• **Task to carry out**
Reproduce the data shown below exactly.

Stored items
......

Calculated properties

Li3Bi intermetallic [P63/mmc] was studied in HSE06@PBE, where its computed lowest direct bandgap equals 1.523 eV.

Al4 As1 P3 [P-43m] was studied in GW (G0W0 from PBE), where its computed lowest direct bandgap equals 1.942 eV.

4H-SnS2 [P63mc] was studied in LAK, where its computed lowest direct bandgap equals 2.106 eV. As measured, SnS2 (CdI2 type (C6), P-3m1) has a smallest direct gap of 2.88 eV (direct transition, optical absorption).

Within GW (G0W0 from PBE), sodium lithium tantalum oxide (NaLiTa2O6) [Cmmm] is found to have a computed lowest direct bandgap of 3.990 eV.

An isolated sheet of tin selenide (SnSe) (+2% biaxial strain in its plane) was studied in DFT-PBE (remark: doubtful: the k-points may have missed a band edge, or a crossing of bands), where its computed lowest direct bandgap equals 0.950 eV.

Within GLLB-SC, barium titanium oxide (BaTiO3) [Pm-3m] (on the lattice of SrTiO3) is found to have a computed lowest direct bandgap of 3.859 eV. Experimentally, unstrained BaTiO3 (Pm-3m) has a band gap of 3.41 eV (thermal gap from high-temperature equilibrium conductivity (above 600 C), conductivity minimum vs PO2).

Within DFT-PBE, tungsten molybdenum silicide (WMoSi4) [P2] (-3% biaxial strain in the (001) plane) (remark: doubtful: the gap is so narrow that the bands may be crossed or inverted) is found to have a computed lowest direct bandgap of 0.589 eV.

Within HSE06@PBE, barium zirconium tin oxide (Ba2ZrSnO6) [P4/mmm] (-3% uniaxial strain along [001]) is found to have a computed lowest direct bandgap of 4.658 eV. In experiments on unstrained BaZr0.5Sn0.5O3 (alloy, Pm-3m), the band gap is 4.2 eV (UV-vis diffuse reflectance at room temperature).

Within HSE06@PBE, sodium palladium carbide (Na2PdC2) [P-3m1] is found to have a computed lowest direct bandgap of 1.740 eV. In experiments on it, the smallest direct gap is 2.09 eV (powder, diffuse reflectance).

Within HSE06@PBE, an isolated sheet of Ga2 S1 Se1 (+0.5% biaxial strain in its plane) is found to have a computed lowest direct bandgap of 3.460 eV.

Within GLLB-SC, Ge1 O8 Si3 [P-4m2] (at 9 GPa) is found to have a computed lowest direct bandgap of 9.123 eV.

Within DFT-PBEsol, Ag1 Cl6 Cs1 Rb1 Sb1 [F-43m] is found to have a computed lowest direct bandgap of 2.262 eV.

hafnium zirconium sulfide (HfZr3S8) [P-4m2] was studied in PBE0, where its computed lowest direct bandgap equals 2.336 eV.

Within B3LYP, lithium copper oxide (LiCu7O4) [P2/m] is found to have a computed lowest direct bandgap of 2.739 eV.

phosgenite-type Pb2CO3Br2 (at 7.5 GPa) was studied in DFT-PBE, where its computed lowest direct bandgap equals 2.696 eV.

ZnSe [R3m] was studied in PBE+D4, where its computed lowest direct bandgap equals 1.333 eV. Experiment gives ZnSe (F-43m) a band gap of 2.8 eV (0 K).

scandium calcium zirconium oxide (Sc2CaZrO6) [R3] was studied in DFT (r2SCAN), where its computed lowest direct bandgap equals 4.911 eV.

zinc-blende CuCl [F-43m] (-1% uniaxial strain along [001]) was studied in hybrid DFT (HSE06), where its computed lowest direct bandgap equals 2.435 eV. In the lab, unstrained CuCl (F-43m) shows a band gap of 3.4 eV (0 K).

zinc-blende SiGe [F-43m] was studied in PBE0@PBE, where its computed lowest direct bandgap equals 3.146 eV.

Within TPSS, cadmium mercury zinc sulfide (Cd2HgZnS4) [P3m1] (+1.6% biaxial strain in the (0001) plane) is found to have a computed lowest direct bandgap of 0.827 eV.

An isolated sheet of Hf2 S3 Se3 Sn1 was studied in HSE06@PBE, where its computed lowest direct bandgap equals 1.706 eV.

scandium gallium aluminum nitride (ScGa2AlN4) [Pm] was studied in HSE03, where its computed lowest direct bandgap equals 3.639 eV.

Within PBE+rVV10L, ZrHf2S6 [P-3m1] is found to have a computed lowest direct bandgap of 1.520 eV.

Se5 Te3 W4 [P3m1] (-1.2% biaxial strain in the (0001) plane) was studied in PBE0@PBE, where its computed lowest direct bandgap equals 2.328 eV.

A sheet of MoSSe (-1.5% uniaxial strain in its plane, at right angles to a shortest lattice vector) was studied in HSE06@PBE, where its computed lowest direct bandgap equals 2.420 eV.

Within HSE06@PBE, F2 H1 K1 [I4/mcm] (+1.5% uniaxial strain along [100]) is found to have a computed lowest direct bandgap of 9.812 eV.

Within GFN1-xTB (tight binding), 3C-SiC [F-43m] (-2.4% uniaxial strain along [001]) is found to have a computed lowest direct bandgap of 3.830 eV. In experiments on unstrained SiC (cubic, F-43m), the smallest direct gap is 6.0 eV (300 K).

Within DFT-PBEsol, lithium tantalum niobium oxide (Li2TaNbO6) [R-3] (+1.6% biaxial strain in the (0001) plane) is found to have a computed lowest direct bandgap of 2.929 eV.

V2O5 [R-3m] was studied in PBE0, where its computed lowest direct bandgap equals 4.084 eV. Measurements on V2O5 (Pmmn) find a smallest direct gap of 2.3 eV (powder, diffuse reflectance).

rutile TiO2 [P42/mnm] (+0.75% shear strain between [100] and [001]) was studied in GFN1-xTB (tight binding), where its computed lowest direct bandgap equals 1.491 eV. Experimentally, unstrained TiO2 (rutile, P42/mnm) has a smallest direct gap of 3.2 eV.

Within DFT (r2SCAN), Al5InN6 [P4/mmm] is found to have a computed lowest direct bandgap of 4.254 eV.

Within DFT (LDA), potassium fluoride (KF) [Fm-3m] (+2.4% biaxial strain in the (001) plane, other dimensions held) is found to have a computed lowest direct bandgap of 6.085 eV. In the lab, unstrained KF (NaCl structure, Fm-3m) shows a band gap of 11.0 eV (approximate value).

......

• **Completed task**
Calculated properties

Li3Bi intermetallic [P63/mmc] was studied in HSE06@PBE, where its computed lowest direct bandgap equals 1.523 eV.

Al4 As1 P3 [P-43m] was studied in GW (G0W0 from PBE), where its computed lowest direct bandgap equals 1.942 eV.

4H-SnS2 [P63mc] was studied in LAK, where its computed lowest direct bandgap equals 2.106 eV. As measured, SnS2 (CdI2 type (C6), P-3m1) has a smallest direct gap of 2.88 eV (direct transition, optical absorption).

Within GW (G0W0 from PBE), sodium lithium tantalum oxide (NaLiTa2O6) [Cmmm] is found to have a computed lowest direct bandgap of 3.990 eV.

An isolated sheet of tin selenide (SnSe) (+2% biaxial strain in its plane) was studied in DFT-PBE (remark: doubtful: the k-points may have missed a band edge, or a crossing of bands), where its computed lowest direct bandgap equals 0.950 eV.

Within GLLB-SC, barium titanium oxide (BaTiO3) [Pm-3m] (on the lattice of SrTiO3) is found to have a computed lowest direct bandgap of 3.859 eV. Experimentally, unstrained BaTiO3 (Pm-3m) has a band gap of 3.41 eV (thermal gap from high-temperature equilibrium conductivity (above 600 C), conductivity minimum vs PO2).

Within DFT-PBE, tungsten molybdenum silicide (WMoSi4) [P2] (-3% biaxial strain in the (001) plane) (remark: doubtful: the gap is so narrow that the bands may be crossed or inverted) is found to have a computed lowest direct bandgap of 0.589 eV.

Within HSE06@PBE, barium zirconium tin oxide (Ba2ZrSnO6) [P4/mmm] (-3% uniaxial strain along [001]) is found to have a computed lowest direct bandgap of 4.658 eV. In experiments on unstrained BaZr0.5Sn0.5O3 (alloy, Pm-3m), the band gap is 4.2 eV (UV-vis diffuse reflectance at room temperature).

Within HSE06@PBE, sodium palladium carbide (Na2PdC2) [P-3m1] is found to have a computed lowest direct bandgap of 1.740 eV. In experiments on it, the smallest direct gap is 2.09 eV (powder, diffuse reflectance).

Within HSE06@PBE, an isolated sheet of Ga2 S1 Se1 (+0.5% biaxial strain in its plane) is found to have a computed lowest direct bandgap of 3.460 eV.

Within GLLB-SC, Ge1 O8 Si3 [P-4m2] (at 9 GPa) is found to have a computed lowest direct bandgap of 9.123 eV.

Within DFT-PBEsol, Ag1 Cl6 Cs1 Rb1 Sb1 [F-43m] is found to have a computed lowest direct bandgap of 2.262 eV.

hafnium zirconium sulfide (HfZr3S8) [P-4m2] was studied in PBE0, where its computed lowest direct bandgap equals 2.336 eV.

Within B3LYP, lithium copper oxide (LiCu7O4) [P2/m] is found to have a computed lowest direct bandgap of 2.739 eV.

phosgenite-type Pb2CO3Br2 (at 7.5 GPa) was studied in DFT-PBE, where its computed lowest direct bandgap equals 2.696 eV.

ZnSe [R3m] was studied in PBE+D4, where its computed lowest direct bandgap equals 1.333 eV. Experiment gives ZnSe (F-43m) a band gap of 2.8 eV (0 K).

scandium calcium zirconium oxide (Sc2CaZrO6) [R3] was studied in DFT (r2SCAN), where its computed lowest direct bandgap equals 4.911 eV.

zinc-blende CuCl [F-43m] (-1% uniaxial strain along [001]) was studied in hybrid DFT (HSE06), where its computed lowest direct bandgap equals 2.435 eV. In the lab, unstrained CuCl (F-43m) shows a band gap of 3.4 eV (0 K).

zinc-blende SiGe [F-43m] was studied in PBE0@PBE, where its computed lowest direct bandgap equals 3.146 eV.

Within TPSS, cadmium mercury zinc sulfide (Cd2HgZnS4) [P3m1] (+1.6% biaxial strain in the (0001) plane) is found to have a computed lowest direct bandgap of 0.827 eV.

An isolated sheet of Hf2 S3 Se3 Sn1 was studied in HSE06@PBE, where its computed lowest direct bandgap equals 1.706 eV.

scandium gallium aluminum nitride (ScGa2AlN4) [Pm] was studied in HSE03, where its computed lowest direct bandgap equals 3.639 eV.

Within PBE+rVV10L, ZrHf2S6 [P-3m1] is found to have a computed lowest direct bandgap of 1.520 eV.

Se5 Te3 W4 [P3m1] (-1.2% biaxial strain in the (0001) plane) was studied in PBE0@PBE, where its computed lowest direct bandgap equals 2.328 eV.

A sheet of MoSSe (-1.5% uniaxial strain in its plane, at right angles to a shortest lattice vector) was studied in HSE06@PBE, where its computed lowest direct bandgap equals 2.420 eV.

Within HSE06@PBE, F2 H1 K1 [I4/mcm] (+1.5% uniaxial strain along [100]) is found to have a computed lowest direct bandgap of 9.812 eV.

Within GFN1-xTB (tight binding), 3C-SiC [F-43m] (-2.4% uniaxial strain along [001]) is found to have a computed lowest direct bandgap of 3.830 eV. In experiments on unstrained SiC (cubic, F-43m), the smallest direct gap is 6.0 eV (300 K).

Within DFT-PBEsol, lithium tantalum niobium oxide (Li2TaNbO6) [R-3] (+1.6% biaxial strain in the (0001) plane) is found to have a computed lowest direct bandgap of 2.929 eV.

V2O5 [R-3m] was studied in PBE0, where its computed lowest direct bandgap equals 4.084 eV. Measurements on V2O5 (Pmmn) find a smallest direct gap of 2.3 eV (powder, diffuse reflectance).

rutile TiO2 [P42/mnm] (+0.75% shear strain between [100] and [001]) was studied in GFN1-xTB (tight binding), where its computed lowest direct bandgap equals 1.491 eV. Experimentally, unstrained TiO2 (rutile, P42/mnm) has a smallest direct gap of 3.2 eV.

Within DFT (r2SCAN), Al5InN6 [P4/mmm] is found to have a computed lowest direct bandgap of 4.254 eV.

Within DFT (LDA), potassium fluoride (KF) [Fm-3m] (+2.4% biaxial strain in the (001) plane, other dimensions held) is found to have a computed lowest direct bandgap of 6.085 eV. In the lab, unstrained KF (NaCl structure, Fm-3m) shows a band gap of 11.0 eV (approximate value).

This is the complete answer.